Teaching Comics in a Fast-Changing Industry

Woodruff also expressed concern that “the cartooning world is changing so quickly, if we have a 15 week course, we have to keep changing it.” To stay current, SVA’s seven-week “Big Bad Cartooning World” class includes a variety of guest speakers. “Dan brought in different people from publishers, different creators who have been successful, web people,” and more Mayerson said. The CCS visiting artist class runs on a similar principle, in which a different working cartoonist or editor comes every week—Sturm mentioned Scott Pilgrim creator Bryan Lee O’Malley and Kate Beaton, creator of the Webcomic, Hark! A Vagrant, as recent guests. In addition, Woodruff said the students’ choice of their Senior Portfolio teacher is essential to their education about the business of comics. “[If they pick] Mazzucchelli, his business ideas are different than Becky Cloonan and Gary Panter’s. Part of the fourth year training is teaching how to go out into the world.” The main focus of the Senior Portfolio class is a long-form project of the students choosing.

“The last year is an in-depth, long-form project. The students get to direct the project; a faculty member is there to guide them, and the student chooses their own mentor, ” said Schulz. However, at SVA, students complete their first long project in their junior year Thesis class. “Under Tom Woodruff the idea was to assign the long form project as if it were an assignment from a publisher, and it deals with adaptation,” said Mayerson. Each year the Thesis project revolves around a specific theme (one year was “Character as Location,” another was “Man Made Monster”) and students create a project that adapts a pre-existing work into comics based around that theme.

“The theme based project is assigned in the junior year and students do research with pre-existing themes and ideas that they can build on in their senior year,” Woodruff explained. “The reason students get jobs right after graduation is because they have already done extended projects and research,” Woodruff said. The Thesis project teaches students “how to reach a deadline, be reliable, not be trouble, and do what needs to be done,” he said emphasizing that these lessons are as important to the curriculum “as learning to ink or drawing a six-pack on a superhero.”

Asked about goals to improve their programs, many of the schools were quick to point out the need to “stay as current as possible with computer classes,” Mayerson said, as well as other emerging technologies. Schulz said, “webcomics almost seem old now. I’d like to see more of a web presence [for the program] and study up on when we can get [students’] comics on the iPad.” Mayerson pointed to a continuing emphasis on diversity in the students in accepts as well as in the kind of genres they are encouraged to work in. “In the future, we need to put more focus on cartooning history and comics as literature. I think [also] more women teaching and people of color,” Mayerson said. Woodruff emphasized this as well, “I’d love to have more women on faculty, but I try to have prominent figures in the field, so I [may] have to wait for the next generation to grow up.”

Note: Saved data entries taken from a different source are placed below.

Simulation summary

[DFT (PBEsol)] K4CuAgP2 [C2/m, #12], +1.5% biaxial strain in the (100) plane, other dimensions held: mean nearest-neighbour (NN) spacing = 2.818 Å, smallest first-neighbour distance of potassium = 3.352 Å, maximum first-shell bond length around potassium = 4.067 Å
[PET-MAD-S 1.6 (machine-learned potential)] ordered In0.75Al0.25As [R3m, #160], -2.4% biaxial strain in the (0001) plane: strain energy E_s = 12.16 meV atom⁻¹, average in-plane stress (tensile positive) = -3.128 GPa
[DFT (PBE)] ordered InP0.75As0.25 [R-3m, #166], -2.4% biaxial strain in the (10-10) plane, other dimensions held: D(E) averaged from about 0.2 eV below to about 0.2 eV above E_F = 0.501 states/eV per atom, strain energy E_s = 13.34 meV atom⁻¹, average in-plane stress (tensile positive) = -4.387 GPa
[DFT (PBEsol)] Sr3ReH7 [P63/mmc]: volume = 15.0 Å3/atom
[DFT (PBEsol)] Fe2AlO4 [Imma] (remark: not the ground state): calculated energy band gap = 0.00 eV
[DFT (PBE)] Li2SbOF5 [P31, #144], -1.6% biaxial strain in the (0001) plane: lattice constant a = 5.010 Å, unit-cell edge length c = 13.96 Å, density = 4.048 g/cm3, mean nearest-neighbour (NN) spacing = 1.932 Å, smallest first-neighbour distance of oxygen = 1.850 Å, maximum first-shell bond length around oxygen = 1.900 Å
[DFT (PBE)] Ag2CoBi [Fm-3m, #225]: E_form = 0.54 eV/atom
[PET-OMat-S (machine-learned potential)] SrScC4 [C2/m, #12]: compression modulus = 80 GPa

While there are only a few of these programs at present, their rapid growth matches the growth and development of the comics category and industry overall as the medium comes to be to be recognized as a legitimate creative discipline. “We want to get out there and legitimize sequential art as academic—not to say it isn’t,” Fisher told PWCW, “It’s not just something that appeals to juvenile delinquents. What we do is academic.”